Task to complete | What is the number of lines below that hold "learned"? Answer with that number only.

Available records |

━━━━━━━━

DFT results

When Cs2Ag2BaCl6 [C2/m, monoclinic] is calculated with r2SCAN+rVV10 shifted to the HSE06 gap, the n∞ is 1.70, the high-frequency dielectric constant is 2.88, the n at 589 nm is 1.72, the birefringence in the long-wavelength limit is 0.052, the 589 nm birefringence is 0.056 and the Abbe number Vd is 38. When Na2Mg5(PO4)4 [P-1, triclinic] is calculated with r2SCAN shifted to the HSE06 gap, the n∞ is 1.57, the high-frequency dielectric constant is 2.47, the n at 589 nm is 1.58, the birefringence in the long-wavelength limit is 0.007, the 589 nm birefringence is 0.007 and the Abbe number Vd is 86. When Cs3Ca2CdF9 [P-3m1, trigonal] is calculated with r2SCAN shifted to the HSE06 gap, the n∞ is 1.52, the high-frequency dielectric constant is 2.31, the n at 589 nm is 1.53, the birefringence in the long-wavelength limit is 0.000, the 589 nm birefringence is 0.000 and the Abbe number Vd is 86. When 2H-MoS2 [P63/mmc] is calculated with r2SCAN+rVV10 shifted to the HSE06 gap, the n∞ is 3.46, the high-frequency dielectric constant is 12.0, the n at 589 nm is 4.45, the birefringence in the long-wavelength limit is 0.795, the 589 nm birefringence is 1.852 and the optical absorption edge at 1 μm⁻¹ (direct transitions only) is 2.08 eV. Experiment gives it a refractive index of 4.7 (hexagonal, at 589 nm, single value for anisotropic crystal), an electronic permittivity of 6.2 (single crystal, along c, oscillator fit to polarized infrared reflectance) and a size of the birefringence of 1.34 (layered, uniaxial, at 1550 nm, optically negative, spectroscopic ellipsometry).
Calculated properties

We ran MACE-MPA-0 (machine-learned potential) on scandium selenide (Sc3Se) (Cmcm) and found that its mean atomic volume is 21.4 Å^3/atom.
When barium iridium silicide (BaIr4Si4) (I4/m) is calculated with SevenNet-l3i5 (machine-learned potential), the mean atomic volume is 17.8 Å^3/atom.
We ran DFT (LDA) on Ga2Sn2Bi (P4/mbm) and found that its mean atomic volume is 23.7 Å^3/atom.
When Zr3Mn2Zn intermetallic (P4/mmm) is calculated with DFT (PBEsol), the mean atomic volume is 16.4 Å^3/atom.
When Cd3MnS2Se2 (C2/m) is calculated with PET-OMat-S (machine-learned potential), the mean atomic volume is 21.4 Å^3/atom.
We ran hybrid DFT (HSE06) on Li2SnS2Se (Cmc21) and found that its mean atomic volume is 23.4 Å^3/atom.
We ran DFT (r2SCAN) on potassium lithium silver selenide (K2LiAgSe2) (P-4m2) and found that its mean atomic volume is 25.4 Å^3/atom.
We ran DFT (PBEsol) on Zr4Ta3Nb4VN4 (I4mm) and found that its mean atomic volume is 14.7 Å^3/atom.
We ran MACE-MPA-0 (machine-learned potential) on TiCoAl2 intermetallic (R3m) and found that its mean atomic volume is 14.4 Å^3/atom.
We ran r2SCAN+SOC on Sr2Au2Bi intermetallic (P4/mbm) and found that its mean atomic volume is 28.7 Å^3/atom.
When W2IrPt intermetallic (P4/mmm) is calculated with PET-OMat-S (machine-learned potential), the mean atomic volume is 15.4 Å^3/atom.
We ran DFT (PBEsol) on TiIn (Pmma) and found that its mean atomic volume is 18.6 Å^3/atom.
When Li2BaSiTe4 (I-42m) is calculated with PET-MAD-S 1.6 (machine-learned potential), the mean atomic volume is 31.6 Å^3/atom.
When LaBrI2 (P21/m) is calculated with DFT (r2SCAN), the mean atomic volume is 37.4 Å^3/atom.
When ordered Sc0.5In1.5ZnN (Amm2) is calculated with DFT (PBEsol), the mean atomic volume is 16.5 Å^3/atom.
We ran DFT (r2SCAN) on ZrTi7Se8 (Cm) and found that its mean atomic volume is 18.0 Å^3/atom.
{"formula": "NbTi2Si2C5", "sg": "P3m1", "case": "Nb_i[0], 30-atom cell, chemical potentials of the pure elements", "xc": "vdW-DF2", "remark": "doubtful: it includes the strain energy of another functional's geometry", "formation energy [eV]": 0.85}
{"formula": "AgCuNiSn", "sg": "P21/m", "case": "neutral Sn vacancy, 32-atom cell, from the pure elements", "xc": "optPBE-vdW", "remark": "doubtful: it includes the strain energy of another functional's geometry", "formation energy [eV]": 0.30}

━━━━━━━━

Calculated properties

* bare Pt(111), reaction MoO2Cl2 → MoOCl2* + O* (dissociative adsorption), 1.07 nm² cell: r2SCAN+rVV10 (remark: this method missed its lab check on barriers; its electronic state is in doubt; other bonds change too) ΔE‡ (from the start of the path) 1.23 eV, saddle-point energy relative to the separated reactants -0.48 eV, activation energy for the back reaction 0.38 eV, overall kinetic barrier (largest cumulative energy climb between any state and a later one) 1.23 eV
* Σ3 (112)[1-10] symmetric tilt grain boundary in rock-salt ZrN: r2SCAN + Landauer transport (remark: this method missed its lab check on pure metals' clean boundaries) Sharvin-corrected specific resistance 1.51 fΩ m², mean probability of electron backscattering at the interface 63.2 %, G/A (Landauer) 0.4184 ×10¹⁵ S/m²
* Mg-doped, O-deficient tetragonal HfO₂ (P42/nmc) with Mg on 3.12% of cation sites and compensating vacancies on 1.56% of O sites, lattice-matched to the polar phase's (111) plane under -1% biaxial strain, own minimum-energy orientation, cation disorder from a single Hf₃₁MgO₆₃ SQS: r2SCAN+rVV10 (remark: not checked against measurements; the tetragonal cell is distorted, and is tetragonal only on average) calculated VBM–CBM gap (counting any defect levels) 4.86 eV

━━━━━━━━

Your response | 6